Of course, you also need to add new elements to the environment and define your task, to do something useful.

Version History¶

v1:
- Based on Gymnasium/MuJoCo-v5 instead of Gymnasium/MuJoCo-v4 (https://github.com/Farama-Foundation/Gymnasium/pull/572).
- When factorizatoion=None, the env.gent_action_partitions.dummy_node now contains action_id (it used to be None).
- Added map_local_observations_to_global_state & optimized runtime performance of map_global_state_to_local_observations.

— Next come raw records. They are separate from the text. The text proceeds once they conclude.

Please note that all values here are machine-learned estimates of the indicated method's results, not actual calculations or measurements. Some random noise has been added.

If surrogate HSE06 is used for Sb_Si-P_C in 3C-silicon carbide (F4̄3m, cubic), the resulting binding energy (positive if they attract) (between neutral defects) is 0.4 eV.
At the surrogate HSE06 level, the binding energy (positive if they attract) (between neutral defects) for an antimony–antimony defect pair (SbO–SbAl) in corundum (alumina) is about 5.27 eV.
Density functional theory with surrogate HSE06 puts the incremental interstitial binding energy for the complex formed when the Hf_i defect joins a vacancy decorated with two As on adjacent substitutional sites in Si (remark: all defects neutral) at 2.44 eV.
We consider monolayer MoS₂ containing the Y-on-Mo substitution and an added Cr atom on top of the layer as nearest neighbours (remark: all defects neutral), for which the surrogate HSE06 pair binding energy is 2.09 eV.
With exchange and correlation described by surrogate r2SCAN+rVV10, the relaxed work of separation (impurity left on the energetically preferred surface) for CuAu(101) on TiSi₂(010) (C49 type) with 0.20 ML of Ti trapped beneath the film (remark: this method has passed no lab check, and failed one on pairs that react) is 3.1 J/m2.
Machine-learned estimates follow: all values approximate what the named method would give, and none is a calculation or measurement. Some random noise has been added.

The pair binding energy obtained with ML-HSE06 for the B_i defect adjacent to substitutional Cr on the Ge site in SiGe (F-43m) (remark: all defects neutral) is about 2.33 eV.
For the W interstitial at the Si(001) face beneath a layer of PdGa5 (remark: an idealized interface), we find the ML-r2SCAN segregation energy (dopant energy at the best interface site minus that inside the semiconductor) to be -1.4 eV.
Modelling the Al (fcc)/Si(110) heterointerface hosting substitutional Bi on the Si site (remark: an idealized interface) with ML-r2SCAN, one finds that the interfacial segregation energy (energy at the preferred interface site, taking the semiconductor interior as zero) is about -1.4 eV.
The value we adopt for the ML-HSE06 interstitial-to-cluster binding energy of an extra N atom between lattice sites held at the dopant-decorated vacancy Mg4V in Ge (remark: all defects neutral) is 4.74 eV.
[ML-HSE06] The pair binding energy for a single Co atom replacing Ge next to substitutional Zr on the Si site in SiGe (F-43m) (remark: all defects neutral) is 1.49 eV.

- Added gym_env argument for using environment wrappers, also can be used to load third-party Gymnasium.MujocoEnv environments.
v0: Initial version release on gymnasium, and is a fork of the original multiagent_mujuco,
- Based on Gymnasium/MuJoCo-v4 instead of Gym/MuJoCo-v2.
- Uses PettingZoo APIs instead of an original API.
- Added support for custom agent factorizations.
- Added new functions MultiAgentMujocoEnv.map_global_action_to_local_actions, MultiAgentMujocoEnv.map_local_actions_to_global_action, MultiAgentMujocoEnv.map_global_state_to_local_observations.